It made me wonder, "How is poverty measured?" 

It turns out that there are basically two main poverty guidelines used by government agencies. One set of guidelines comes from the Census Bureau and the other from the Department of Health and Human Services (HHS).

The average U.S. family has 2.6 (we'll round it up to three) people, according to the Census Bureau, so we’ll use that as the baseline.

According to the Census Bureau, a three-person family is in poverty if their total annual income is $17,374 or less. According to the HHS, the same is true if income is $18,530 in the lower 48 states or DC, $21,320 in Hawaii, or $23,160 in Alaska.

Basically we’re looking at about $18,000 or less for three people to live on for a year. I don’t understand how you even survive on that income.

$18,000 to cover things like housing, food, transportation, clothing, and health care? It simply doesn’t add up. Correlating nicely with the average family size, the average consumer unit (basically those living together and making expenditures on shared income) in the U.S. also has three people, according to the Bureau of Labor Statistics (BLS). Consumer units with incomes between $15,000 to $19,999--roughly the poverty level for a three-person family--have annual expenditures of $24,935, according to the BLS’ Consumer Expenditure Survey (CES).

Yes, you read that right, on average those units/families are spending between $4,936 and $9,935 more than they make every year. Housing alone for that income level costs $10,047 on average, according to the CES.

In other words, those below the poverty level are really poor and are getting poorer every year they spend more than they make. Even those just above the poverty level with incomes of $20,000 to $29,999 are spending $29,158 on average, according to the CES--meaning they aren’t doing so hot either.
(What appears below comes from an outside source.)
Simulation summary

| compound | symmetry | measured | method | lattice parameter along the a axis [Å] | c [Å] |
|---|---|---|---|---|---|
| Tl2TeBr6 | P4/mnc | a = 7.468, c = 10.682 Å (diffraction) | OFR2 | 7.261 | 10.965 |
| RbSn2Br5 | I4/mcm | a = 8.433, c = 14.735 Å (tetragonal, (NH4)Pb2Br5 type, 295 K, neutron powder diffraction) | HSE | 8.528 | 15.357 |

Obviously, some of that spending on things like alcohol, entertainment, tobacco products, and gifts could be avoided. But for the $15,000 to $19,999 income range, those extras only add up to $2,124, according to CES data. Even without the extras, those families are still not bringing in enough to cover the necessary expenditures on things like food, housing, transportation, health care, and education.

More and more people are falling into poverty because they can’t make enough to cover their expenses. It’s no wonder, 13.9 million Americans actively looking for work can’t even find a job, according to the latest BLS Employment Situation Summary.

I’m not advocating OWS per se, but I do think the discontentment with the state our country is in and the direction it is heading (which OWS taps into on some level) is grounded in a real problem: There aren’t enough jobs in this country, and there are more poor people in the U.S. than ever recorded before. I’m surprised more people aren’t upset. Discontentment with direction (something OWS tends to struggle with) leads to solutions for problems, which is what we need.